■ **Goal of the exercise**
Use the entries below to count the lines that hold the word "plane"; answer with the number only.

■ **Listed records**

{"formula": "CaPbCdO2Cl2", "sg": "Cm", "xc": "r2SCAN+rVV10", "computed band gap E_g [eV]": 3.33}
{"formula": "AlBN2", "sg": "P3m1, trigonal", "case": "biaxially strained by +0.5% in the (0001) plane", "xc": "HSEsol", "computed band gap E_g [eV]": 5.52}
{"formula": "ordered Mg0.25Cd0.75Te", "sg": "C2/m, monoclinic", "xc": "r2SCAN", "remark": "doubtful: the cells may differ in a second way, such as a distortion that only some of them made, so their differences needn't come from the stated change", "computed band gap E_g [eV]": 0.00}
{"formula": "Zr3S2SeTe3", "sg": "Cm", "case": "at 6 GPa", "xc": "LDA", "computed band gap E_g [eV]": 0.00}
{"formula": "MgTi2Ta", "sg": "Cmmm, orthorhombic", "case": "same cell size and shape as MgSc2Ta", "xc": "HSE12s", "remark": "doubtful: it relaxed to a cell whose proportions differ from the given one's by over 8%", "computed band gap E_g [eV]": 0.00}
{"formula": "Mg2Zn3CdSe4Te2", "sg": "P1, triclinic", "xc": "HSE06", "computed band gap E_g [eV]": 2.38}
{"formula": "KVCl3", "sg": "P63/mmc, hexagonal", "xc": "HSE06", "remark": "not the ground state", "computed band gap E_g [eV]": 3.08}
{"formula": "Ti3Ta3C4N2", "sg": "P4mm, tetragonal", "xc": "HISS", "computed band gap E_g [eV]": 0.00}
{"formula": "K2CaGeO4", "sg": "I-4", "xc": "HSE06", "computed band gap E_g [eV]": 5.12}
{"formula": "Ta3Nb2Rh", "sg": "P4/mmm, tetragonal", "xc": "PBEsol", "computed band gap E_g [eV]": 0.00}
{"formula": "MgPb3S2Se2", "sg": "R-3m, rhombohedral", "xc": "HSE06", "computed band gap E_g [eV]": 0.64}
{"formula": "PbSnS2", "sg": "R-3m, rhombohedral", "case": "+1.5% equibiaxial strain in (0001), other strain components zero", "xc": "mBJ", "computed band gap E_g [eV]": 0.55, "measured": "unstrained PbSnS2 (Pnma): optical gap 1.05 eV"}
{"formula": "Bi2Si2O7", "sg": "C2/m, monoclinic", "case": "under 12 GPa pressure", "xc": "Hartree-Fock", "computed band gap E_g [eV]": 11.05}
{"formula": "ScNbO4", "sg": "Pnc2", "xc": "GW (G0W0@HSE06)", "computed band gap E_g [eV]": 5.62, "measured": "ScNbO4 (P2/c): optical gap 4.8 eV (from a fit with excitons, not a Tauc plot, at room temperature, by diffuse reflectance, on a powder)"}
{"formula": "Ga4NP2Sb", "sg": "Pmm2, orthorhombic", "xc": "PBEsol", "computed band gap E_g [eV]": 0.00}
{"formula": "Re5Ga", "sg": "Cmmm, orthorhombic", "case": "biaxially strained by -1.5% in the (100) plane", "xc": "MS-PBEl", "computed band gap E_g [eV]": 0.00}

■ **Response to the task**
2